When I left Ad Hoc and started up Civic Operator in October 2018, it was a chance to codify and solidify the consulting style I’ve developed over the course of my career into a coherent, useful set of practices.
My client during this time has been a manufacturer with facilities all over the country. Over the last year, I have helped them develop their long-term strategic vision and plan their digital transformation efforts.
My deliverables conform with what you’d expect from a corporate strategy / management / technology consultant– analyses of current situation, high-level visions, detailed plans for execution, and so on. But during this time, I’ve sharpened and formalized systems of listening and thinking as the basis of my practice. I want to outline some of that here.
Photography
Photography has been an essential way for me to observe and learn and listen throughout my career. The person who most influenced me on this was Laura Bohannan, a ground-breaking ethnographer and legendary professor in the Anthropology Department at the University of Illinois-Chicago. Here’s a snip from her Wikipedia page:
Bohannan is also part of a small school of women whose studies in anthropology were initially rejected because of their holistic (and sometimes personal) approach and style.[6] Other women in this school of early ethnographers include Zora Neale Hurston.[6]

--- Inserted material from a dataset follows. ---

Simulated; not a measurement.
{"formula": "MnAl2Ge", "space_group": "Cmcm", "property": "plasma frequency and Fermi velocity", "method": {"name": "r²SCAN", "program": "The DFT code and BoltzTraP2 26.3.1", "known_error": "In our tests on 28 metals, its plasma frequencies missed the measured ones by 13% in the median and were mostly too high, most of all in the magnets Fe and FeSn, at 1.7 and 2.6 times the measured."}, "notes": ["BoltzTraP2 interpolated the bands from 400 irreducible k-points. The sums over the Fermi surface are at 300 K, without spin–orbit coupling. The plasma frequency is Drude's, unscreened. All electrons are taken to have one mean free path λ, which isn't calculated. Correlations that make electrons heavier are left out.", "These are the figures of the magnetic order that is given, and can change much with that order.", "The remaining notes are on the crystal's structure and ground state.", "r²SCAN can give a metal moments that are too large, or that the real one lacks, and can choose the wrong order."], "values": {"plasma_frequency_eV": 2.44, "rms_fermi_velocity_1e5_m_per_s": 5.0, "resistivity_times_mean_free_path_1e-16_ohm_m2": 42.4, "lowest_plasma_frequency_eV": 1.88, "highest_plasma_frequency_eV": 2.86, "resistivity_times_mean_free_path_along_best_axis_1e-16_ohm_m2": 30.6, "resistivity_times_mean_free_path_along_worst_axis_1e-16_ohm_m2": 67.4}, "structure": {"cell": {"a": 3.82, "b": 7.846, "c": 7.956}, "sites": [["Mn", "4c", 0, 0.1894, 0.25], ["Al", "8f", 0, 0.1591, 0.5745], ["Ge", "4c", 0, 0.4997, 0.25]], "relaxed_in": "r²SCAN", "starting_structure": "a calculated one from the Alexandria database"}, "ground_state": {"method": "r²SCAN", "program": "dft", "energy_above_hull_meV_per_atom": 103, "magnetic_order": "antiferromagnetic"}, "notes_on_the_results": {"notes": ["The plasma frequency is 2.86 eV along b, 2.47 along a and 1.88 along c, with a root mean square of 2.44. On their own k-mesh, these sums have 0.14 states per eV and atom at the Fermi level.", "The resistivity times λ is 30.6 × 10⁻¹⁶ Ω m² along b, 42.8 along a and 67.4 along c, with a harmonic mean of 42.4."]}, "run_times": {"this_property": ["r²SCAN single point with band energies, 5 runs (16 atoms, 400 k-points, spin-polarised): from 21 s (bands at 63 k-points) to 44 s (bands at 160 k-points) on 16 vCPUs (AMD EPYC), summing to 2.8 min.", "BoltzTraP2, band interpolation and Boltzmann transport, 3 runs (16 atoms, 12 bands): from 3 s (63 irreducible k-points) to 4 s (400 irreducible k-points) on 4 vCPUs (Intel Xeon), summing to 10 s.", "Together these used 45 vCPU-minutes."]}}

Bohannan would hold forth, chain-smoking in the concrete-block goodness Walter Netsch’s Behavioral Sciences Building, about how the photos she took while living among the Tiv tribe of southeastern Nigeria became something of a ticket for entry– a way to gather documentation but also bring joy to the people she studied.
For me, it’s a way to see things as they are– to take stock of the mechanics of an organization and illustrate the relationships among people, machines, and software. I created photo books using Google Photos for each facility and gave them to the people who run the plants:
Sketching
Another important part of my practice is sketching. I use Microsoft OneNote on my Surface Book 2 laptop with the Surface pen. On my iPad, I use Adobe sketch on an Apple Pencil. I am enamored with drawing on screens.
I also like the placement of less formal, less-than-perfect sketches inside traditional management documents. It is disarmingly simple and makes people comfortable. It also makes me feel more creative and able to float above details and see the broad strokes of a situation.
Ideation
I am a big fan of structured ideation sessions. When interacting with big groups it is effective to bust out with sharpies and post-its and collect as many ideas as you can muster. I’ve found this is especially useful in industries where there are more strict hierarchies and reporting structures.
In my many years of leading and participating in such sessions, I have also become cynical about how they can be used– to make people *feel* like they are participating without actually planning to incorporate feedback. It’s critical to be upfront with participants about the parameters of the session and how their output will or will not be used.
User Stories
An essential component for understanding an organization is the business process– a set of activities performed by people to achieve business objectives.
In 2019, there are no business processes that are not entwined in some way with software. And since I’ve spent the bulk of my career in technology, the most natural way for me to document a business process is through user stories– informal, natural language descriptions of one or more features of a software system.
This exercise is helpful in analyzing many different software systems that exist in an enterprise that have been built by a different people at different times. When you break it all down into their component features you can see how they all fit together or don’t fit together.
I love this kind of detail work– I learn more about the world.
User Research
I also do structured user research where you just sit with a person and watch them solve their own problems with existing software. These are well-established methods that mix observation with pointed questions without being judgmental. There is a deep focus on curiosity and openness to individual need.
My experience inventing the CUTGroup methodology, helping launch the Cohorts product, and co-creating the Documenters system are all instructive for me as I do this work.
I have loved working in manufacturing because of its abject simplicity. Having worked in municipal data and philanthropy and sales of large systems I really enjoy the deep-dive intensity in a particular company.